_Description of the task_
Where a line below includes the word "stress", copy that line.

_Extracted data entries_

Computed values

Task: estimate the PET-MAD-S 1.6 (machine-learned potential) result for ZnKRb₃P₂ [R3m, no. 160].
Answer: volume per atom 37 Å^3/atom

Task: estimate the PBEsol result for Sc2CuGa2 [C2/m].
Answer: volume per atom 17 Å^3/atom

Task: estimate the PBEsol result for PdCs₂Se₂ [Pbam, no. 55].
Answer: volume per atom 31 Å^3/atom

Q: What does PBEsol give for MnFrBr₃ [P6₃/mmc, no. 194] (remark: not the ground state)?
A: The volume per atom is 32 Å^3/atom.

Task: estimate the MACE-MPA-0 (machine-learned potential) result for Zr₂SbO₂ [Fmmm, no. 69].
Answer: volume per atom 16 Å^3/atom

Q: What does PBEsol give for K₃BP₂ [C2/c, no. 15]?
A: The volume per atom is 28 Å^3/atom.
Measurements on it find a volume of 29.20 Å³/atom (diffraction).

Q: What does PBEsol give for SnAu₂SrS₄ [I222, no. 23]?
A: The volume per atom is 24 Å^3/atom.

Q: What does HSE06 give for Cd4OSe2S [Pc]?
A: The volume per atom is 24 Å^3/atom.

Task: estimate the MACE-MPA-0 (machine-learned potential) result for Ga₆As₄PSb [P1, no. 1].
Answer: volume per atom 24 Å^3/atom

Q: What does PET-MAD-S 1.6 (machine-learned potential) give for Ca₂RhGeSn [C2/m, no. 12]?
A: The volume per atom is 24 Å^3/atom.

Task: estimate the MACE-MPA-0 (machine-learned potential) result for Fe₂TmSi₂ [I4/mmm, no. 139].
Answer: volume per atom 15 Å^3/atom

Q: What does PBEsol give for ScLuY₂O₆ [P2₁/c, no. 14]?
A: The volume per atom is 13 Å^3/atom.

Q: What does PBEsol give for BaMg2Te3 [Immm]?
A: The volume per atom is 32 Å^3/atom.

Q: What does SevenNet-l3i5+D3(BJ) (machine-learned potential) give for orthorhombic zinc germanium dinitride [Pna2₁, no. 33]?
A: The volume per atom is 11 Å^3/atom.
Measurements on it find a volume of 11.40 Å³/atom (diffraction).

Task: estimate the PET-OMat-S (machine-learned potential) result for B2 nickel monoaluminide [Pm3̄m, no. 221].
Answer: volume per atom 12 Å^3/atom
Experimentally, it has a volume of 11.96 Å³/atom (diffraction).

Q: What does HSE06 give for IrSr₃O₆ [C2/m, no. 12]?
A: The volume per atom is 15 Å^3/atom.

Q: What does MEAM (force field) give for Ni₃Mn [R3̄m, no. 166]?
A: The volume per atom is 11 Å^3/atom.
In the lab, Ni3Mn (Pm-3m) shows a volume of 11.60 Å³/atom (diffraction).

Task: estimate the SevenNet-0 (machine-learned potential) result for MnV₂GeN [I4/mcm, no. 140] (remark: doubtful: it relaxed to a cell whose proportions differ from the given one's by over 8%).
Answer: volume per atom 11 Å^3/atom

Task: estimate the PET-OMAD-S (machine-learned potential) result for RuSc₆Se₂ [P6̄2m, no. 189].
Answer: volume per atom 19 Å^3/atom

Q: What does r2SCAN give for HfTi₄Ge₃ [I4/mcm, no. 140]?
A: The volume per atom is 17 Å^3/atom.

Q: What does r2SCAN+rVV10 give for PbCdSn2S4 [Pm]?
A: The volume per atom is 24 Å^3/atom.

Task: estimate the PBEsol result for NpCs₂Br₆ [Fm3̄m, no. 225].
Answer: volume per atom 37 Å^3/atom

Q: What does PET-MAD-S 1.6 (machine-learned potential) give for La2Ir2RhHg [C2/m]?
A: The volume per atom is 20 Å^3/atom.

Task: estimate the r2SCAN result for caesium auride oxide [P6₃/mmc, no. 194].
Answer: volume per atom 38 Å^3/atom
As measured, Cs3AuO (P63/mmc) has a volume of 37.49 Å³/atom (diffraction).

Task: estimate the r2SCAN result for AgCs₅Br₄ [I4/mmm, no. 139].
Answer: volume per atom 50 Å^3/atom

Task: estimate the SG4 result for PtTe2 [P-3m1].
Answer: volume per atom 24 Å^3/atom
In experiments on it, the volume is 24.43 Å³/atom (diffraction).

Q: What does PBEsol give for MgCu2GeS3Se [Cm]?
A: The volume per atom is 20 Å^3/atom.

Task: estimate the HSE06+D3(BJ) result for Hf₂TaS₄Se₂ [Cm, no. 8].
Answer: volume per atom 21 Å^3/atom

Q: What does PET-OMat-S (machine-learned potential) give for BaLaAu2Sn2 [P-3m1]?
A: The volume per atom is 29 Å^3/atom.

Task: estimate the HISS result for ordered YSn₁.₅Si₀.₅ [C222₁, no. 20].
Answer: volume per atom 26 Å^3/atom

Task: estimate the HSE06+D3 result for InGa2Te3 [C2/m].
Answer: volume per atom 33 Å^3/atom

Q: What does r2SCAN give for Cd₃Se₂Te [Fdd2, no. 43]?
A: The volume per atom is 31 Å^3/atom.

compound	symmetry	case	method	remark	result
orthorhombic Ru2Si	Pnma	Si_{Ru} defect, the 4c Ru site whose nearest neighbor is Si at 2.45 Å	PBEsol + defect scattering theory	not checked against measurements	Tr(Δρ0)/(3c) (c → 0) 50.5 μΩ cm per at.%
amorphous InGaZnO4 of low density (4.75 g/cm³)	-	O atom (bonded to 2 Ga and 1 Zn at 1.83 to 1.94 Å), defect-free, quenched sample 7	HSE06 on r2SCAN geometries	such values missed their lab check; a learned potential made the glass	¹⁷O quadrupole coupling constant (C_Q) 5.86 MHz
amorphous SiO2 with 4.1 OH/nm²	-	reaction C2H3O2* + H2 → AcOH + H* at a full inhibitor layer of acetic acid (bound by AcOH + OH* → C2H3O2* + H2O; 3.4 per nm²), 1.45 nm² cell	HSE06-D3(BJ)//r2SCAN+rVV10	r2SCAN+rVV10 missed its lab check on layers' densities and losses; one patch of a glass that a learned potential made; the slab has a lower form	activation barrier relative to the adsorbed state 1.72 eV; ΔETS (vs. separated reactants) 1.60 eV; adsorbed-product state energy with respect to the isolated reactants 0.54 eV; overall reaction energy, separated reactants to separated products 1.04 eV; E_des of the gaseous product 0.50 eV
GaN (gallium mononitride)	-	F_{N}-V_{Ga} pair, charge +2, spin 3/2, about Cs symmetry, nucleus: N with 3 Ga at 1.93 to 1.94 Å, with the most spin, mean of 3 alike	r2SCAN on HSE06 geometries	a state with opposed spins is lower; the ground state is unsure	¹⁴N quadrupole coupling constant e²qQ/h 4.25 MHz; local spin population from Voronoi analysis 0.850 electrons
hydrolytic cleavage of the silicon–carbon bond in Si(OH)3-CH2SiH3 (a molecular model for SiC or SiCO) by liquid water	-	3 further explicit waters, in pure water, associative path	ωB97M-V/C-PCM//B3LYP-D4	this method missed its lab check; the change with temperature is unreliable	log10(k_Eyring/s⁻¹) per bond at 80 °C in pure water -16.9; log10(k_Eyring/s⁻¹) per bond at 160 °C in pure water -13.1
hexagonal Zr (zirconium)	P6_3/mmc	dissolved Ag	RPBE on r2SCAN geometries	the same calculation in r2SCAN missed its lab check	equilibrium activation energy for diffusion by the interstitial mechanism, relative to its most stable site 2.52 eV
single gas-phase pair of neutral Mg and Br atoms	-	lowest electronic state found	scalar-relativistic r2SCAN	-	ε_HOMO(R = 1.2 Å) -3.39 eV; ε_HOMO(R = 1.3 Å) -3.65 eV; ε_HOMO(R = 1.4 Å) -3.87 eV; ε_HOMO(R = 1.5 Å) -4.03 eV; ε_HOMO(R = 1.6 Å) -4.16 eV; ε_HOMO(R = 1.8 Å) -4.39 eV
anatase TiO2 co-doped with 1 Dy substituting for Ti and 1 interstitial H per 8 formula units	-	lowest arrangement found, stress-free, space group P1, the ideal anatase cell's axes a ≤ b	PBEsol	not checked against measurements; the cell is polar, so this may be a frozen ferroelectric's response; includes local shifts around the defects	ionic polarization P_ion (nominal charges) 5.6 μC/cm²
initially bare (110) surface of rutile SnO2 after exchanging 4.7 oxygen atoms per square nanometer for 2 chlorine atoms apiece	-	reaction O(surface) + 2 HCl(g) → 2 Cl(surface) + H2O(g), 1.29 nm² cell	r2SCAN+rVV10	not checked against measurements; sensitive to the slab's thickness	average reaction energy from zero to this coverage -1.77 eV; incremental reaction energy, averaged from 3.1 per nm² up to this coverage -1.14 eV
MoOF3(ads) → MoF3(ads) + O(ads) on the Mo(110) surface	-	-	harmonic transition-state theory on r2SCAN+rVV10//rev-vdW-DF2	the same calculation in rev-vdW-DF2 missed its lab check on barriers; the saddle has no imaginary mode on a rigid slab; an earlier saddle may be higher	log10 of the forward rate coefficient in s⁻¹ at 200 °C 9.3; log10 of the forward rate coefficient in s⁻¹ at 300 °C 9.9; log10 of the forward rate coefficient in s⁻¹ at 400 °C 10.3; log10 kb (s⁻¹ per site, unit coverages) at 300 °C 5.6
cubic AuAl2 (gold dialuminide)	Fm-3m	Au on Al's site paired with one Al vacancy	PBEsol	the same calculation in r2SCAN missed its lab check on diffusion in compounds	effective formation energy at 300 °C and exact stoichiometry 2.93 eV
tetragonal (P42/nmc) ZrO2 with N on 3.12% of the anion sites and H on 3.12% of the anion sites	-	stress-free, Zr32O60N2H2 cell	r2SCAN+rVV10	-	mean Born effective charge on Zr atoms 5.45 e; mean Born effective charge on O atoms -2.76 e; mean Born effective charge on H atoms -0.96 e; mean Born effective charge on N atoms -3.53 e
Simulation summary

Eu-Ag-Al compound EuAg2Al3 (P6/mmm, hexagonal)
functional: DFT (r2SCAN)
avg. Im ε_inter for λ from 800 to 2500 nm: 32

Y2OsB6 (yttrium osmium boride) (Pbam, orthorhombic)
functional: DFT (r2SCAN)
elastic shear modulus: 198 GPa
modulus of elasticity: 455 GPa
Poisson ratio: 0.15
D_calc: 7.45 g cm⁻³
hydrostatic bulk modulus: 215 GPa
universal anisotropic index: 0.04

LuCl3 (lutetium chloride) (R-3, rhombohedral)
functional: r2SCAN+rVV10
VB1–VB2 splitting: 0.13 eV

LiTlHgTe2 (C2/m)
functional: hybrid DFT (HSE06)
computed lowest direct bandgap: 1.48 eV
computed Eg^SOC: 1.17 eV
computed lowest direct bandgap including spin-orbit interaction: 1.30 eV

Ni-Au-Al compound NiAuAl4 (P4/mmm, tetragonal)
functional: DFT (r2SCAN)
elastic shear modulus: 53.0 GPa
modulus of elasticity: 138 GPa
Poisson ratio: 0.31
D_calc: 6.09 g cm⁻³
hydrostatic bulk modulus: 118 GPa
universal anisotropic index: 0.23

YF3 (yttrium fluoride) (P6_3/m, hexagonal)
functional: DFT (r2SCAN)
Y 4d orbital occupancy per atom: 0.9
centroid of the occupied Y 4d PDOS (E_VBM = 0): -2.21 eV
F 2p orbital occupancy per atom: 5.6
centroid of the occupied F 2p PDOS (E_VBM = 0): -1.33 eV

MnLiP2O7 (C2, monoclinic)
functional: r2SCAN+U
maximum local spin magnetic moment μ_spin within a sphere: 3.33 μB

Ba-La-In compound BaLa3In4 (Pmma, orthorhombic)
functional: DFT (r2SCAN)
In 5s orbital occupancy per atom: 1.3
centroid of the occupied In 5s PDOS (EF = 0): -5.21 eV
In 5p orbital occupancy per atom: 2.1
centroid of the occupied In 5p PDOS (EF = 0): -1.39 eV

Mn2Nb3VO12 (manganese niobium vanadium oxide) (Pc, monoclinic)
functional: hybrid DFT (HSE06)
maximum absolute local magnetic moment on Mn (atomic-sphere integration): 4.20 μB
maximum absolute local magnetic moment on V (atomic-sphere integration): 0.14 μB

NdNi4Si (Cmmm)
functional: DFT (r2SCAN)
interband part of Im ε(ω) at a photon energy of 3 eV: 9.9
interband part of Im ε(ω) at a photon energy of 5 eV: 6.4

Sc-Mg-Ag compound Sc2MgAg3 (P4/mmm, tetragonal)
functional: DFT (r2SCAN)
DOS at the Fermi level: 0.69 per eV per atom

RbSb2F7 (P2_1/c, monoclinic)
functional: r2SCAN+rVV10
in-plane electron effective mass: 1.1 m_e
m*_DOS (electrons): 2.6 m_e
conduction band effective density of states Nc at 300 K: 1e+20 per cm³
energy offset of the second conduction band from the first: 0.08 eV
hole effective mass mh*: 3.2 m_e
in-plane hole effective mass: 2.1 m_e

TiFe3Co4 (Pmmm)
functional: DFT (r2SCAN)
average Ti Bader charge: 1.31 e
average Fe Bader charge: 0.23 e
average Co Bader charge: -0.50 e

UPoO (P4/nmm)
functional: r2SCAN+rVV10
magnetization: 0.33 T
P(EF): 65 %

YCu7O12 (Im-3)
functional: r2SCAN shifted to the HSE06 gap
static index of refraction (electronic only): 3.70
high-frequency dielectric constant: 13.7
RI at 589 nm: 7.18
direct absorption onset at α = 1 μm⁻¹: 2.06 eV
computed energy difference ΔE (absorption onset minus band gap): 0.18 eV
direct absorption onset at α = 10 μm⁻¹: 2.10 eV

Pd8Cu2Se (palladium copper selenide) (Immm, orthorhombic)
functional: DFT (r2SCAN)
intensity reflection coefficient at 450 nm: 56 %
intensity reflection coefficient at 550 nm: 58 %
intensity reflection coefficient at 633 nm: 60 %
intensity reflection coefficient at 650 nm: 61 %

Sc-Pd-Sn compound Sc6PdSn2 (P-62m, hexagonal)
functional: DFT (r2SCAN)
Sc 3d orbital occupancy per atom: 1.8
centroid of the occupied Sc 3d PDOS (EF = 0): -1.47 eV
Pd 4d orbital occupancy per atom: 9.2
centroid of the occupied Pd 4d PDOS (EF = 0): -3.86 eV
Sn 5s orbital occupancy per atom: 1.4
centroid of the occupied Sn 5s PDOS (EF = 0): -7.79 eV

Rb3VO(CO3)(O2)2 (Cm)
functional: DFT (r2SCAN)
avg. Bader vol. (Rb): 25.9 Å3
avg. Bader vol. (V): 6.5 Å3
avg. Bader vol. (C): 3.6 Å3
avg. Bader vol. (O): 15.6 Å3

LiTbCu2P2 (lithium terbium copper phosphide) (P-3m1, trigonal)
functional: DFT (r2SCAN)
optical dielectric constant (real part, 633 nm): 8.7
ε2 at 633 nm: 15

Mg3TeO6 (R3, rhombohedral)
functional: r2SCAN shifted to the HSE06 gap
direct absorption onset at α = 1 μm⁻¹: 5.20 eV
computed energy difference ΔE (absorption onset minus band gap): 0.16 eV
direct absorption onset at α = 10 μm⁻¹: 5.76 eV
α_dir(589 nm): 0.00 per μm
ideal solar cell efficiency for a 0.5 μm thick absorber with direct absorption only: 0.0 %

Nb-Pt compound NbPt (Pmma, orthorhombic)
functional: DFT (r2SCAN)
computed energy gap: 0.00 eV
measured: NbPt (phase not stated): band gap = 0 eV (a metal, no gap)

TiTa (P4/mmm)
functional: DFT (r2SCAN)
Ti–Ta nearest-neighbor distance: 2.81 Å
dNN(Ta–Ta): 2.84 Å

BaTl3 (Cmcm)
functional: DFT (r2SCAN)
elastic constant C11: 41.5 GPa
elastic constant C12: 20.8 GPa
elastic constant C13: 24.7 GPa
elastic constant C22: 43.2 GPa
elastic constant C23: 23.2 GPa
elastic constant C33: 53.9 GPa

NiCo3(PO4)4 (Pm)
functional: hybrid DFT (HSE06)
computed energy gap: 1.69 eV

Nb-Ni compound NbNi3 (Pmmn, orthorhombic)
functional: DFT (r2SCAN)
mean atomic volume: 12.0 Å³/atom
measured: volume = 12.44 Å³/atom (diffraction)

CaTeO4 (I4_1/a, tetragonal)
functional: DFT (r2SCAN)
elastic constant C11: 164 GPa
elastic constant C12: 73.0 GPa
elastic constant C13: 45.4 GPa
elastic constant C33: 133 GPa
elastic constant C44: 33.5 GPa
elastic constant C66: 50.7 GPa

La5YBi6 (C2/m)
functional: r2SCAN+rVV10
remark: metallic, and in good metals electrons carry most of the heat
ratio of bulk to shear moduli (K/G): 1.73
longitudinal wave velocity: 3.47 km s⁻¹
S-wave velocity VS: 1.98 km s⁻¹
average sound velocity: 2.20 km s⁻¹
Debye characteristic temperature: 199 K
minimum lattice thermal conductivity κ_min: 0.38 W/m·K

C11H14N2O4 (P-1)
functional: r2SCAN+rVV10
average electron effective mass: 41.00 m_e

Tl4SIF (P21/m)
functional: r2SCAN+rVV10
average Tl Bader charge: 0.60 e
average S Bader charge: -1.01 e
average I Bader charge: -0.60 e
average F Bader charge: -0.79 e

CaNi5In (R-3m)
functional: DFT (r2SCAN)
ΔHf: -0.15 eV atom⁻¹

HfZrCuSi4 (hafnium zirconium copper silicide) (Cmcm, orthorhombic)
functional: DFT (r2SCAN)
avg. Bader vol. (Hf): 13.5 Å3
avg. Bader vol. (Zr): 13.7 Å3
avg. Bader vol. (Cu): 12.4 Å3
avg. Bader vol. (Si): 17.7 Å3

Ca-Cu-Ag-Sn compound CaCuAgSn2 (I-4m2, tetragonal)
functional: DFT (r2SCAN)
volume-normalized absorption cross section of a small nanosphere in water (400–700 nm): 16 μm²/μm³
volume-normalized absorption cross section of a small nanosphere in water (700–1350 nm): 11 μm²/μm³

_Result for this task_
anatase TiO2 co-doped with 1 Dy substituting for Ti and 1 interstitial H per 8 formula units	-	lowest arrangement found, stress-free, space group P1, the ideal anatase cell's axes a ≤ b	PBEsol	not checked against measurements; the cell is polar, so this may be a frozen ferroelectric's response; includes local shifts around the defects	ionic polarization P_ion (nominal charges) 5.6 μC/cm²
tetragonal (P42/nmc) ZrO2 with N on 3.12% of the anion sites and H on 3.12% of the anion sites	-	stress-free, Zr32O60N2H2 cell	r2SCAN+rVV10	-	mean Born effective charge on Zr atoms 5.45 e; mean Born effective charge on O atoms -2.76 e; mean Born effective charge on H atoms -0.96 e; mean Born effective charge on N atoms -3.53 e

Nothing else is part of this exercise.